The Doss Firm, LLC, a law firm that focuses on representing investors against financial firms like Ameriprise Financial, may have uncovered that the circumstances surrounding Andrew MacGill’s suspension and Ameriprises’s $200,000 fine is not an isolated incident. The problem is regional, if not firm-wide and involves Ameriprise’s financial advisors targeting senior citizens to purchase high-risk reverse convertible notes. These products are sold to investors as safe cash-alternative investments.
Today, the law firm filed suit on behalf of an elderly couple from Sun City Center, Florida (80 years old and 75 years old), who claim that they also were victimized by H&R Block Financial Advisors, Inc./Ameriprise Financial in connection with sale of reverse convertible notes.

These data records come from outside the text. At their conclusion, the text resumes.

DFT results

Crystal	Space group	Case	Theory	Result	observed
cobaltite (cobalt sulfarsenide)	-	Te_As center, 1 in 8	GGA-PBEsol	calculated widest gap near the Fermi level 0.667 eV; calculated gap between filled and empty levels 0.000 eV	undoped CoAsS (cobaltite, Pca21): band gap = 0.6 eV (298 K)
B1 F1 K1 O4 P1	Cc, #9	V_P[0] center, 48-atom cell	HSE	calculated widest gap near the Fermi level 3.520 eV; calculated gap between filled and empty levels 2.481 eV; net spin moment of the cell 1 μB; largest spin moment on one atom 0.645 μB	-
α-PbBiVO5	-	Bi_V[0] center, 32-atom cell	DD-r2SCANH	calculated widest gap near the Fermi level 3.220 eV; calculated gap between filled and empty levels 3.220 eV	-
Al1 B2 N3	Pm, #6	Sb_N center (site 4 of 6), 1 in 36	M08-HX	calculated widest gap near the Fermi level 4.922 eV; calculated gap between filled and empty levels 4.922 eV	-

We ran PET-OMat-S (machine-learned potential) on PbSnSe2 [R-3m] and found that its C44 is 38.39 GPa.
DFT results

monoclinic NbSnSe4 (C2/m), two-dimensional (2D) nanosheet, 2-layer
functional: LDA+SOC
remark: doubtful
vacuum work function: 5.67 eV

orthorhombic VHf3NbC5 (Imm2), (010) surface, t_film = 6.7 Å
functional: rev-vdW-DF2
vacuum work function: 4.09 eV

tetragonal NiCu2Al3 (P4/mmm), (110) surface, t_film = 10.4 Å
functional: PBEsol
vacuum work function: 4.63 eV

monoclinic La2RhGa (P21/m), (010) surface, t_film = 5.9 Å
functional: PBEsol
vacuum work function: 2.93 eV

The elderly couple opened accounts at the firm after attending a free lunch seminar sponsored by H&R Block at an upscale restaurant in Apollo Beach, Florida.
In the press release announcing the fine and suspension, FINRA Chairman and CEO Richard Ketchum stated, “For the typical retail investor, for instance, it would be unwise to put anything more than a small portion of life savings into riskier structured products such as reverse convertible notes.” In the case filed today, at one point over 40% of the elderly couples retirement accounts were invested in reverse convertible notes.

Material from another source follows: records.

Simulation summary

Na4IrO5 (P-1, no. 2) by r2SCAN => largest sphere-integrated spin magnetisation 1.08 μB
mcconnellite (CuCrO2) by r2SCAN+U => largest sphere-integrated spin magnetisation 2.44 μB [expt.: ordered moment 2.8 μB (single crystal, for Cr, 5 K, neutron diffraction)]
Mn2RuIr6 (P-1) by r2SCAN => largest sphere-integrated spin magnetisation 3.42 μB
Mn2Pd9Ag (P4/mmm, no. 123) by r2SCAN => largest sphere-integrated spin magnetisation 4.18 μB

First-principles data

[r²SCAN] 4H-silicon carbide, C-site B neighboring Si-site P, 4H polytype, charge 0, on the C site with 4 Si at 1.89 Å and the Si site with 4 C at 1.88 to 1.89 Å, atom: C with 1 P at 1.84 Å and 3 Si at 1.91 to 1.92 Å, 1.8 Å from the defect: ground-state q_Bader(C) = -2.48 e, change in C Bader charge relative to the perfect crystal = 0.25 e
[r2SCAN on r2SCAN+rVV10 geometries] amorphous SiO2 with a surface OH density of 4.1 nm⁻², C atom (in C6H16N, which has no bond to the surface; bonded to 3 H and C; one of 3 alike) of reacted NEt3 (turned into C6H16N (with H from the slab, with no bond to the surface)), coverage = 0.69/nm2 (remark: one small patch, and a learned potential made the glass; the surface is metastable, as it has a lower form; other products may be lower): Bader atomic charge q(C) in the electronic ground state = 0.00 e, Bader charge on C in the core-hole state, including the charge of the hole = -1.12 e, Bader electrons gained by the adsorbate upon core-hole creation (overestimates the charge transfer) = 0.06, spread of initial-state C 1s binding-energy shifts over like sites (maximum minus minimum) = 0.32 eV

DFT results

Mo$_{2}$PtReS$_{8}$ (space group P-6m2, No. 187) | HSE06+D3(BJ) | magnetic moment: 0.1 μ_B/atom
Cd$_{3}$Ti$_{4}$ (space group P6/mmm, No. 191), on the lattice of Ti4In3 | DFT (PBEsol) | magnetic moment: 0.2 μ_B/atom
CdAlZn$_{4}$Ti$_{6}$ (space group C2/m, No. 12) | DFT (PBEsol) (remark: doubtful) | magnetic moment: 0.1 μ_B/atom
Ni$_{5}$Pd (space group Cmmm, No. 65) | r2SCAN meta-GGA | magnetic moment: 0.7 μ_B/atom
MnK$_{2}$Cl$_{4}$Br$_{2}$ (space group I4/mmm, No. 139), -1.2% biaxial strain in the (001) plane | r2SCAN+SOC | magnetic moment: 0.3 μ_B/atom
Ni$_{4}$PtMn (space group Cmmm, No. 65), +1.5% uniaxial strain along [100], other dimensions held | r2SCAN+rVV10 | magnetic moment: 1.2 μ_B/atom
Mn2Co3Tl (space group Cmmm) | HISS (remark: doubtful: it relaxed to a cell whose proportions differ from the given one's by over 8%) | magnetic moment: 2.4 μ_B/atom
NiCoO$_{3}$ (space group R-3, No. 148) | PBEsol+SOC | magnetic moment: 0.2 μ_B/atom
IrLi$_{3}$O$_{4}$ (space group Cmmm, No. 65) | OFR2 (remark: not the ground state) | magnetic moment: 0.2 μ_B/atom
ZnFeLu$_{2}$O$_{6}$ (space group R-3, No. 148) | DFT (PBEsol) | magnetic moment: 0.2 μ_B/atom
Ir$_{3}$Cr (space group Pm-3m, No. 221) | optB86b-vdW | magnetic moment: 0.3 μ_B/atom
OsTlCl6 (space group R-3m) | DFT (PBEsol) | magnetic moment: 0.0 μ_B/atom
Pt$_{2}$Mn (space group Immm, No. 71) | r2SCAN meta-GGA (remark: not the ground state) | magnetic moment: 1.4 μ_B/atom
Pt$_{5}$Co (space group P-62m, No. 189) | HSE03 (remark: doubtful: the run may have ended in a false, metastable or unconverged electronic or spin state) | magnetic moment: 0.7 μ_B/atom
Co2NiIn2 (space group R3m), on the lattice of Co2NiAl2 | r2SCAN meta-GGA | magnetic moment: 0.5 μ_B/atom
Mn$_{2}$C (space group Pnnm, No. 58) | PBEsol+SOC | magnetic moment: 1.5 μ_B/atom
CuC$_{2}$N$_{2}$S$_{2}$ (space group P-1, No. 2) | optB86b-vdW+SOC (remark: not the ground state) | magnetic moment: 0.1 μ_B/atom
CoSiO3 (space group Pmma) | rVV10 (remark: doubtful: the cell isn't fully relaxed) | magnetic moment: 0.6 μ_B/atom
AlCoGe (space group P4/nmm, No. 129), -1% biaxial strain in the (110) plane | r2SCAN meta-GGA | magnetic moment: 0.2 μ_B/atom
Mn$_{3}$Nb$_{2}$Sc (space group P4/mmm, No. 123) | DFT (PBEsol) | magnetic moment: 0.2 μ_B/atom
L12 CrNi3 (space group Pm-3m), -2% uniaxial strain along [001] | DFT (PBEsol) | magnetic moment: 0.5 μ_B/atom
PbSnNi$_{2}$O$_{6}$ (space group R3, No. 146) | HSE06 hybrid DFT | magnetic moment: 0.4 μ_B/atom
In$_{2}$Cu$_{2}$Co (space group P3m1, No. 156), at 16 GPa | HSE06 hybrid DFT | magnetic moment: 0.3 μ_B/atom
CoFePt2 (space group I-4m2) | PBEsol+SOC (remark: not the ground state) | magnetic moment: 0.4 μ_B/atom
PdNi2Al (space group P4/mmm) | AM05+SOC | magnetic moment: 0.2 μ_B/atom
FePt2Ni (space group P4/mmm), -0.75% uniaxial strain along [001] | OFR2 | magnetic moment: 1.2 μ_B/atom
Zr$_{2}$VSe$_{2}$S$_{4}$ (space group C2/m, No. 12) | r2SCAN meta-GGA | magnetic moment: 0.1 μ_B/atom
B19 AuTi martensite, -1% biaxial strain in the (100) plane | TPSS | magnetic moment: 0.5 μ_B/atom
europium polonide (space group Fm-3m, No. 225) | DFT (PBEsol) | magnetic moment: 3.5 μ_B/atom
GaInMn$_{6}$C$_{2}$ (space group Fm-3m, No. 225), +1% uniaxial strain along [001] | r2SCAN meta-GGA | magnetic moment: 2.0 μ_B/atom
manganese dioxide (space group Pnnm, No. 58) | r2SCAN meta-GGA | magnetic moment: 0.0 μ_B/atom
PtCoSi (space group F-43m, No. 216), on the lattice of IrPtSi | DFT-LDA | magnetic moment: 0.0 μ_B/atom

What is a reverse convertible note?
A reverse convertible note (RCN) is a structured product that typically consists of a high-yield, short-term note of an issuer and effectively a put option that is linked to the performance of an unrelated, or “linked,” asset – usually a single common stock, but sometimes a basket of stocks, an index or some other asset. As a general rule, upon maturity of an RCN, the investor will receive either his full principal investment or a predetermined number of shares of the linked equity (which may be worth less than the principal investment), depending on the performance of the linked equity. Generally speaking, the higher the coupon rate, the higher the expected volatility of the linked equity and the greater the likelihood of the investment resulting in payment of shares. Reverse convertibles not only come with the risks that fixed income products ordinarily carry, such as issuer default and inflation risk, but with additional risks of the underlying asset, which can depreciate or even become worthless. The initial investment for most RCNs is $1,000 per unit and most RCNs have maturity dates ranging from three months to one year.

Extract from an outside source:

First-principles data

formula & symmetry & system & functional & remark & result \\
\hline
Ca2Pd4InSb3 & P-4m2 & neutral antisite indium on the antimony sublattice (InSb) (4-fold site), 30-atom cell, chemical potentials of the pure elements & rev-vdW-DF2 & doubtful: it includes the strain energy of another functional's geometry & formation enthalpy -0.2 eV \\
ScCu2O4 & C2/c & substitutional zirconium on the scandium site (ZrSc), site fraction 1/4 & PBEsol+DMFT & - & largest paramagnetic-state d-shell local moment at long times 0.503 μB; maximum instantaneous local moment of a d shell 0.883 μB \\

In the enforcement matter against Ameriprise, FINRA found that during the period from January 2004 through December 2007, H&R Block engaged in sales of RCNs without having a system or procedures in place to effectively monitor customer accounts for potential over-concentrations in RCNs. As a result, the firm failed to detect and respond to indications of potential over-concentration in RCNs in numerous customer accounts.
FINRA found that H&R Block utilized an automated surveillance system to facilitate its suitability review of securities transactions and to monitor customer accounts for potentially unsuitable positions and activity. The system would flag for review any transaction or account meeting certain parameters established by the firm relating to, for example, account turnover and concentration levels in a particular security or class of security. The firm’s system, however, was not configured or designed to monitor RCN transactions or RCN positions in customer accounts and the firm did not establish an effective alternative means to do so. As a result, H&R Block failed to detect and respond to indications of potentially unsuitable RCN concentration levels in numerous customer accounts. Additionally, the firm failed to provide sufficient guidance to its supervising managers on how to assess suitability in connection with their brokers’ recommendation of RCNs.